Ramtha: The Dream of Winter

December 2008

“Fall is the greatest change. In the fall we harvest the gourd, the greatest of fish out of the river, the greatest grains, and our flora and fauna, made by absolute diverse individuals, are turning. The sap is being pulled back to the trunk, leaving us with a beautiful temporal paradox, a cathedral, that change is here and that what we dreamed in winter has appeared in spring and we duly experienced it.

“Fall says to nature, ‘The cycle given to us to make spring available is that we must live the life cycle of seasons and indeed the plentitude that will follow will come again — will come again.’ The tree, the bush, the flora, and even the coloration of the river and its fishes must change and shake off the leaves that were dreamed last winter. They must let a great and bitter wind come and take them away, that they pull everything back and they dream in winter, asleep. I saw this change in autumn, for spring does not give us golden glosses or ruby pinks on bushes and the landscape. Spring does not give us turquoise rivers streamed with copper, a sign it was a dream well lived. But you avoid fall and winter like you avoid wisdom, the finishing of a dream.

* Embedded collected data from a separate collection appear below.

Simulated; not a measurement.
{"formula": "CuInHfS3", "space_group": "P2_1/m", "property": "effective masses", "method": {"name": "r²SCAN without spin–orbit coupling or phonons, as the bare bands' conductivity masses, averaged over each edge's carriers at 300 K", "program": "The DFT code and BoltzTraP2 26.3.1", "known_error": "In our tests against HSE06 with spin–orbit coupling, r²SCAN's mean masses were 8% off for the electrons of 12 semiconductors and 13% off for the holes of nine, which were mostly too light."}, "notes": ["A carrier's mass is the harmonic mean over directions.", "The distance to the next band is the least at one k-point, among the states within 0.1 eV of the edge.", "Coordinates of k are in the reciprocal axes of the conventional cell.", "The remaining notes are on the crystal's structure and ground state.", "r²SCAN puts Cu's and Ag's filled d levels too high, so such a compound's gap is typically 0.6 to 1.1 eV too narrow, and can close."], "structure": {"cell": {"a": 8.525, "b": 3.699, "c": 8.948, "beta": 110.8}, "sites": [["Cu", "2e", 0.08, 0.25, 0.1018], ["In", "2e", 0.2175, 0.25, 0.7574], ["Hf", "2e", 0.6837, 0.25, 0.6611], ["S", "2e", 0.124, 0.25, 0.3704], ["S", "2e", 0.5316, 0.25, 0.3493], ["S", "2e", 0.784, 0.25, 0.9584]], "relaxed_in": "r²SCAN", "starting_structure": "a calculated one from the Alexandria database"}, "values": {"electron_mass_mₑ": 0.9, "electron_masses_by_direction_mₑ": {"along b": 0.35, "at 2° from a": 2.1, "at 2° from the normal to the ab plane": 38}, "electron_density_of_states_mass_mₑ": 2.2, "effective_density_of_conduction_states_at_300_K_per_cm3": 8e+19, "conduction_bottom_at": "zone-boundary point k = (0.5, 0, 0)", "distance_to_the_next_conduction_band_eV": 0.3, "hole_mass_mₑ": 1.6, "hole_masses_by_direction_mₑ": {"along b": 0.77, "along [101]": 2.1, "at 4° from [10−1]": 17}, "hole_density_of_states_mass_mₑ": 3.6, "effective_density_of_valence_states_at_300_K_per_cm3": 1.7e+20, "valence_top_at": "zone-boundary point k = (0.5, 0, −0.5)", "distance_to_the_next_valence_band_eV": 0.03}, "ground_state": {"method": "r²SCAN", "program": "dft", "energy_above_hull_meV_per_atom": 53, "magnetic_order": "none"}, "run_times": {"this_property": ["r²SCAN single point with band energies, 6 runs (12 atoms, 100 k-points): from 10 s (bands at 59 k-points) to 16 s (bands at 320 k-points) on 16 vCPUs, summing to 76 s.", "r²SCAN single point with band energies (12 atoms, 100 k-points, bands at 1 k-point): 24 s on 4 vCPUs (Intel Xeon).", "BoltzTraP2, band interpolation and Boltzmann transport (12 atoms, 5 bands, 728 irreducible k-points): 25 s on 4 vCPUs (Intel Xeon).", "Together these used 24 vCPU-minutes."]}}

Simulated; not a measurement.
{"formula": "RbAg(SeO4)2", "space_group": "C2/m", "property": "spin–orbit splittings at the band edges", "method": {"name": "r²SCAN with spin–orbit coupling", "program": "dft", "known_error": "In our tests on 11 semiconductors with no atom heavier than tellurium, r²SCAN's split-off energies were typically 5% under the measured ones (in Carrier and Wei, arXiv:cond-mat/0403409), while its gaps are usually too narrow, and its spin splittings have had only one test against measurement (Sakano et al., arXiv:1205.3005)."}, "notes": ["The bands, and so the gap, were made self-consistent with spin–orbit coupling, with no atom moved.", "The crystal has an inversion, which with time reversal keeps every level twofold, so no band's spins are split.", "Coordinates of k are in the reciprocal axes of the conventional cell.", "The remaining notes are on the crystal's structure and ground state.", "In our tests on oxides and fluorides of Cu or Ag that is beyond divalent, the gap in r²SCAN was typically 45 to 65% narrower than HSE06's, which may itself be too wide."], "structure": {"cell": {"a": 10.591, "b": 5.315, "c": 7.467, "beta": 116.18}, "sites": [["Rb", "2a", 0, 0, 0], ["Ag", "2d", 0, 0.5, 0.5], ["Se", "4i", 0.1998, 0, 0.6551], ["O", "4i", 0.1771, 0, 0.4271], ["O", "4i", 0.3595, 0, 0.828], ["O", "8j", 0.1178, 0.2472, 0.7057]], "relaxed_in": "r²SCAN", "starting_structure": "a calculated one from the Alexandria database"}, "values": {"r²SCAN_gap_without_the_coupling_eV": 1.08, "r²SCAN_gap_with_the_coupling_eV": 1.09, "valence_top_at": "zone-boundary point k = (1, 0, −0.5)", "conduction_bottom_at": "near k = (0, 0.5, 0.46)", "valence_spin_splitting_meV": 0, "valence_spin_splitting_coefficient_α_eV_Å": 0, "conduction_spin_splitting_meV": 0, "conduction_spin_splitting_coefficient_α_eV_Å": 0}, "ground_state": {"method": "r²SCAN", "program": "dft", "energy_above_hull_meV_per_atom": 36, "magnetic_order": "none"}, "notes_on_the_results": {"notes": ["Without the coupling, neither edge is a threefold level that lies clear of the other bands, so no split-off energy is given."]}, "run_times": {"this_property": ["r²SCAN+SOC single point with band energies (12 atoms, 60 k-points, with a search for the band edges over many further k-points): 18 s on 16 vCPUs (Intel Xeon)."]}}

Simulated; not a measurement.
{"formula": "CaNbRh", "space_group": "P4/nmm", "property": "orbital make-up of the electronic states", "method": {"name": "r²SCAN+rVV10, with Löwdin's projections of the states", "program": "our DFT code", "known_error": "In our tests on 61 crystals, our DFT code and VASP agreed within 0.05 eV on a centre and 1 point on a share nine times in ten, but another choice of orbitals often changes a share by 10 to 60% of itself, and typically moves a centre by 0.1 eV, or by 0.3 for an early metal's d and 0.7 for a metal's p."}, "notes": ["Our DFT code projects the states on free atoms' orbitals, made orthogonal by Löwdin's method, and our own script averages over energy, so counts and shares are approximate.", "A shell's centre is the mean energy of the middle 80% of its filled states, over all its element's atoms, and its marks are the means around their 10% and 90% points. Its count includes its share of the bonds, so a formally empty shell has one too.", "Energies are from the Fermi level, and states are counted down to −12 eV, or −17 for Nb 4d. A shell may have gaps between its marks, so its centre is a mean and needn't be a level. Weight in a distant band can pull a mark far out, and the centre too.", "Densities of states are of both spins, and are converged to about 5%, except beside narrow peaks and in dips. Those at the Fermi level are averaged over about 0.1 eV, so beside a steep edge they take in its tail.", "The rest of the states lies in shells that aren't named, such as most elements' outer s, or in no orbital, as between the atoms. Most metals' empty p shells aren't projected on, so their neighbours' counts and shares take in part of that weight.", "The empty d shell of Ca is projected on for the shares, and not for the counts.", "The d shell of Ca is wide enough to take in part of the neighbours' states, so its weight at the Fermi level can be too high."], "structure": {"origin_choice": 2, "cell": {"a": 3.21, "c": 12.331}, "sites": [["Ca", "2c", 0.25, 0.25, 0.1438], ["Nb", "2c", 0.25, 0.25, 0.4249], ["Rh", "2c", 0.25, 0.25, 0.6889]], "relaxed_in": "r²SCAN+rVV10", "starting_structure": "a calculated one from the Open Quantum Materials Database"}, "values": {"filled_shells": {"Nb 4d": {"electrons_per_atom": 4.1, "centre_eV": -2.75, "lower_mark_eV": -4.5, "upper_mark_eV": -0.6}, "Rh 4d": {"electrons_per_atom": 8.4, "centre_eV": -3.04, "lower_mark_eV": -4.3, "upper_mark_eV": -1.4}}, "states_at_the_fermi_level_per_eV_per_atom": 0.53, "mean_states_per_eV_per_atom_in_ranges_from_the_fermi_level": {"−1.5 to 0 eV": 0.7, "−0.3 to 0 eV": 0.48, "0 to 0.3 eV": 0.58, "0 to 1.5 eV": 0.99}, "shares_at_the_fermi_level_percent": {"Nb 4d": 32, "Ca 3d": 30, "Rh 4d": 16, "the rest": 22}, "states_at_the_fermi_level_per_eV_per_atom_of_its_element": {"Ca 3d": 0.48, "Nb 4d": 0.51, "Rh 4d": 0.25}}, "ground_state": {"method": "r²SCAN+rVV10", "program": "our DFT code", "energy_above_hull_meV_per_atom": 44, "magnetic_order": "none"}, "notes_on_the_results": {"notes": ["Within 1.5 eV of the Fermi level the density of states, per eV and atom and averaged over about 0.1 eV, is highest (1.47) at +1.00 eV. Within 1.5 eV of the Fermi level it is lowest (0.47) at −0.15 eV."]}, "run_times": {"this_property": ["Our DFT code, r²SCAN+rVV10 single point with density of states, 2 runs (6 atoms, 363 k-points, 2,400-point k-mesh for the density of states): 14 to 25 s each on 16 vCPUs (Intel Xeon).", "Of these, the runs added for the analysis of the shells (methods run: r²SCAN+rVV10) used 6.7 vCPU-minutes.", "Of these, the runs added for the analysis of the Fermi level (methods run: r²SCAN+rVV10) used 3.7 vCPU-minutes.", "A calculation may also rest on runs that weren't added for it."]}}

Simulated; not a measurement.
{"formula": "Ac3Ta2O2N5", "space_group": "I4/mmm", "property": "effective masses", "method": {"name": "r²SCAN without spin–orbit coupling or phonons, as the bare bands' conductivity masses, averaged over each edge's carriers at 300 K", "program": "The DFT code and BoltzTraP2 26.3.1", "known_error": "In our tests against HSE06 with spin–orbit coupling, r²SCAN's mean masses were 8% off for the electrons of 12 semiconductors and 13% off for the holes of nine, which were mostly too light."}, "notes": ["A carrier's mass is the harmonic mean over directions.", "The distance to the next band is the least at one k-point, among the states within 0.1 eV of the edge.", "Spin–orbit coupling on its heavy atoms can change the masses markedly.", "Values are capped at 50 mₑ. A heavier mass is only rough, and the interpolation's noise can make it far too light.", "Coordinates of k are in the reciprocal axes of the conventional cell."], "values": {"electron_mass_mₑ": 0.21, "electron_masses_by_direction_mₑ": {"in the ab plane": 0.14, "along c": "over 50"}, "electron_density_of_states_mass_mₑ": 0.63, "effective_density_of_conduction_states_at_300_K_per_cm3": 1.3e+19, "conduction_bottom_at": "Γ", "distance_to_the_next_conduction_band_eV": 0.13, "hole_mass_mₑ": 1.1, "hole_masses_by_direction_mₑ": {"in the ab plane": 0.7, "along c": "over 50"}, "hole_density_of_states_mass_mₑ": 2.9, "effective_density_of_valence_states_at_300_K_per_cm3": 1.2e+20, "valence_top_at": "zone-boundary point k = (0.5, 0.5, 0.5)", "distance_to_the_next_valence_band_eV": 0.0}, "structure": {"cell": {"a": 4.109, "c": 21.332}, "sites": [["Ac", "2a", 0, 0, 0], ["Ac", "4e", 0, 0, 0.1813], ["Ta", "4e", 0, 0, 0.4064], ["O", "4e", 0, 0, 0.2995], ["N", "2b", 0, 0, 0.5], ["N", "8g", 0, 0.5, 0.1014]], "relaxed_in": "r²SCAN", "starting_structure": "a calculated one from the Alexandria database"}, "ground_state": {"method": "r²SCAN", "program": "dft", "energy_above_hull_meV_per_atom": 0, "magnetic_order": "none"}, "notes_on_the_results": {"notes": ["Electrons, whose edge lies at Γ: 0.14 mₑ in the ab plane and 820 along c, with a harmonic mean of 0.21. Their density-of-states mass, with all bands and valleys, is 0.63 mₑ. At the edge's own wavevector, the next band lies 0.17 eV higher. Among the states within 0.1 eV of the edge, that vertical distance falls to about 0.13 eV.", "Holes, whose edge lies at the zone-boundary point k = (0.5, 0.5, 0.5): 0.70 mₑ in the ab plane and over 1400 along c, with a harmonic mean of 1.05. Their density-of-states mass, with all bands and valleys, is 2.90 mₑ. At the edge's own wavevector, the next band lies 0.01 eV lower. Among the states within 0.1 eV of the edge, that vertical distance falls to zero.", "The remaining notes are on the crystal's structure and ground state.", "At its size, the gap in r²SCAN is typically 20 to 40% too narrow, by our tests, and can be under half the real one."]}, "run_times": {"this_property": ["r²SCAN single point with band energies, 3 runs (12 atoms, 128 k-points): from 7 s (bands at 2 k-points) to 16 s (bands at 94 k-points) on 4 vCPUs (AMD EPYC), summing to 33 s.", "r²SCAN single point with band energies, 4 runs (12 atoms, 128 k-points): from 13 s to 27 s (both of those: bands at 320 k-points) on 16 vCPUs, summing to 71 s.", "BoltzTraP2, band interpolation and Boltzmann transport (12 atoms, 6 bands, 422 irreducible k-points): 12 s on 4 vCPUs (Intel Xeon).", "Together these used 22 vCPU-minutes."]}}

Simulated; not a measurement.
{"formula": "PrAuSn", "space_group": "P6_3mc", "property": "band gap", "method": {"name": "HSE06, without phonons or spin–orbit coupling", "program": "our DFT code", "known_error": "In our tests HSE06 closed several narrow gaps, of up to 0.3 eV, and an optical one of 0.75 eV. A zero can also be false where the real crystal has a lower symmetry."}, "notes": ["The remaining notes are on the crystal's structure and ground state.", "A real form can lie above another if it is made at high pressure or temperature. DFT can also misrank two forms, as r²SCAN puts rutile above anatase, and hcp Co above bcc.", "Pr is calculated as trivalent, with its 4f electrons held in the core, so their moment and levels are left out. Its PAW file is pslibrary's, regenerated with an added f projector that was set by agreement with VASP.", "The ground state's values with spin–orbit coupling are our DFT code's without it, plus the changes that VASP finds in r²SCAN, since our DFT code can't add it with our PAW files that hold 4f electrons in the core."], "caution": "Some of these results are doubtful; see the notes after them.", "values": {"band_gap_eV": 0.0}, "structure": {"cell": {"a": 4.756, "c": 7.803}, "sites": [["Pr", "2a", 0, 0, 0], ["Au", "2b", "1/3", "2/3", 0.188], ["Sn", "2b", "1/3", "2/3", 0.7751]], "relaxed_in": "r²SCAN", "starting_structure": "a calculated one from the Materials Project"}, "ground_state": {"method": "r²SCAN", "program": "our DFT code", "energy_above_hull_meV_per_atom": 14, "band_gap_eV": 0.0, "band_gap_with_spin_orbit_eV": 0.0, "magnetic_order_without_4f_moments": "none"}, "notes_on_the_results": {"notes": ["The valence and conduction bands overlap, by at least 0.67 eV.", "With spin–orbit coupling a gap may open where bands touch or cross.", "The remaining notes are on the crystal's structure and ground state.", "The crystal lies 14 meV per atom above another structure of this formula, one built by analogy with a form of SmAuSn, in space group F-43m."]}, "run_times": {"this_property": ["Our DFT code, HSE06 single point with band energies (6 atoms, 144 k-points, bands at 3 k-points): 72 s on 16 vCPUs (AMD EPYC)."]}}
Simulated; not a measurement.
{"formula": "Mg2TaNb3N6", "space_group": "C2/m", "property": "band gap", "method": {"name": "HSE06, without phonons or spin–orbit coupling, but for the values that name the coupling", "program": "dft", "known_error": "In our tests HSE06 closed several narrow gaps, of up to 0.3 eV, and an optical one of 0.75 eV. A zero can also be false where the real crystal has a lower symmetry."}, "notes": ["The calculation keeps the crystal's symmetry, so it could miss a gap that needs orbitals or charges to order, or atoms to pair."], "structure": {"cell": {"a": 5.286, "b": 9.179, "c": 5.423, "beta": 108.66}, "sites": [["Mg", "4g", 0, 0.3349, 0], ["Ta", "2a", 0, 0, 0], ["Nb", "2d", 0, 0.5, 0.5], ["Nb", "4h", 0, 0.1839, 0.5], ["N", "4i", 0.2461, 0, 0.744], ["N", "8j", 0.2451, 0.1642, 0.2323]], "relaxed_in": "r²SCAN", "starting_structure": "a calculated one from the Alexandria database"}, "values": {"band_gap_eV": 0.0, "band_gap_with_spin_orbit_eV": 0.0}, "ground_state": {"method": "r²SCAN", "program": "dft", "energy_above_hull_meV_per_atom": 106, "band_gap_eV": 0.0, "band_gap_with_spin_orbit_eV": 0.0, "magnetic_order": "none"}, "notes_on_the_results": {"notes": ["The valence and conduction bands overlap, by at least 0.48 eV.", "When HSE06 is made self-consistent with spin–orbit coupling, any gap is still under 0.05 eV."]}, "run_times": {"this_property": ["HSE06 single point with band energies (12 atoms, 5×5×5 k-mesh, bands at 9 k-points): 22 s on 16 vCPUs (AMD EPYC).", "HSE06 single point (12 atoms, 5×5×5 k-mesh): 17 s on 16 vCPUs (AMD EPYC).", "HSE06+SOC single point with band energies (12 atoms, 5×5×5 k-mesh, bands at 3 k-points): 2.6 min on 16 vCPUs (AMD EPYC).", "Together these used 53 vCPU-minutes."]}}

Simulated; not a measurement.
{"formula": "ZnMnTiS4", "space_group": "Imma", "property": "magnetic ground state among collinear orders", "method": {"name": "r²SCAN", "program": "dft", "known_error": "On metals of V to Ni other than oxides and halides in our tests, it told rightly whether a magnet has a net moment or is an antiferromagnet in 82 of 96, made strong magnets' net moments 14% too large on average, and gave moments to 13 of 22 that have no magnetic order. Its competing phases and elements may have used one too. Put on one zero, their energies agreed within 0.13 meV per atom in nine of ten, but about one magnetic run in fifty ended in another state."}, "notes": ["The moments are spins alone, and a site's is that within a sphere whose radius is about 0.4 of its atom's shortest bond.", "Plain r²SCAN's moments in the antiferromagnetic metals that we tested were about right where the measured ones are large, but 1 to 2 μB too high where those are about 2 μB or less. Plain r²SCAN also gives moments, small or large, to many metals that have no magnetic order.", "Without a U, r²SCAN can turn an insulating sulfide or selenide with moments into a metal, as r²SCAN did GaV₄S₈ in our tests, though most such metals had no gap in HSE06 either."], "caution": "Some of these results are doubtful; see the notes after them.", "structure": {"cell": {"a": 7.11, "b": 7.142, "c": 10.411}, "sites": [["Zn", "4e", 0, 0.25, 0.6142], ["Mn", "4a", 0, 0, 0], ["Ti", "4c", 0.25, 0.25, 0.25], ["S", "8h", 0, 0.0126, 0.2495], ["S", "8i", 0.2372, 0.25, 0.0158]], "relaxed_in": "r²SCAN", "starting_structure": "a calculated one from the Alexandria database"}, "values": {"magnetic_order": "antiferromagnetic", "kind_of_order_is_decided_in_this_method": false, "net_moment_μB_per_formula_unit": 0.0, "site_moments_μB": {"Mn": [4.08, -4.08]}, "list_of_orders": [{"order": "the ground state's order (spins opposed in all of the Mn–Mn pairs at 3.59 Å and all at 6.29 Å)", "energy_meV_per_magnetic_atom": -1.5}, {"order": "parallel spins", "energy_meV_per_magnetic_atom": 0}, {"order": "spins opposed in half of the Mn–Mn pairs at 3.59 Å and half at 6.29 Å", "energy_meV_per_magnetic_atom": 9.0}, {"order": "spins opposed in all of the Mn–Mn pairs at 3.59 Å and none at 6.29 Å", "energy_meV_per_magnetic_atom": 9.5}]}, "ground_state": {"method": "r²SCAN", "program": "dft", "energy_above_hull_meV_per_atom": 54}, "notes_on_the_results": {"notes": ["By their coarse meshes of k-points, the list's energies can be several meV off.", "The magnetic order is undecided, since the lowest states are too close to rank with confidence. One of them has a net moment of 5.0 μB per formula unit, and the values are for another. Spins are opposed in all of the Mn–Mn pairs at 3.57 Å. The spins form alternating (011) layers, 2.9 Å apart.", "This is the lowest state found from 11 collinear starts. The list's distances and energies, per Mn, are from rougher runs with fewer k-points, on the structure relaxed from parallel spins. With the two compared states relaxed and with the full k-points, this state lies 1.3 meV per Mn below parallel spins. The list leaves out further states, from +13.2 up."]}}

“Struggling to move myself three hundred and sixty degrees, in this I saw that day a beautiful landscape that echoed to me it was the end of my suffering and to prepare for a dream of winter where we are inactive, indeed liken unto the high places coated with the great white silence. There is a loveliness and beauty of bare branches that you can see what the tree really looks like. As it stands there frozen, laden with crystals of ice and boughs of snow glistening to temporal sunlight and deep nights under twinkling cold stars, the tree is dreaming its dream of spring, its life cycle. It is beautiful. It is dreaming a bigger and greater and more luscious garment of sap green. It hasn’t died. It is dreaming spring.

“That day I indeed understood. All night long when a pale moon rose, a cold wind blew, gathering clouds came, and by morning all were shining diamonds, I watched it all night and I knew it was time to let go. I was entering the winter of this year and of my age, indeed, to let go and to be without suffering and not to be an antagonist, to be in a state of slumber, according to nature, and allow the howling wind to come and dream the dreams of my spring to come in my inner self, my incarnation of long beauty and uniqueness, and I did. That day I loved my suffering and loved that I was naked. I loved that I was no longer the God of terror and that I was finding peace. I loved my life. I prepared for winter and sat on that rock in blizzards and laughed when they came. I loved the falling of the great white silence, for it silenced my yell and made loud my thought.”

— Ramtha


Excerpt adapted from: Ramtha, The Mystery of Autumn – DVD.

Ramtha’s School of Enlightenment. October 22, 2006.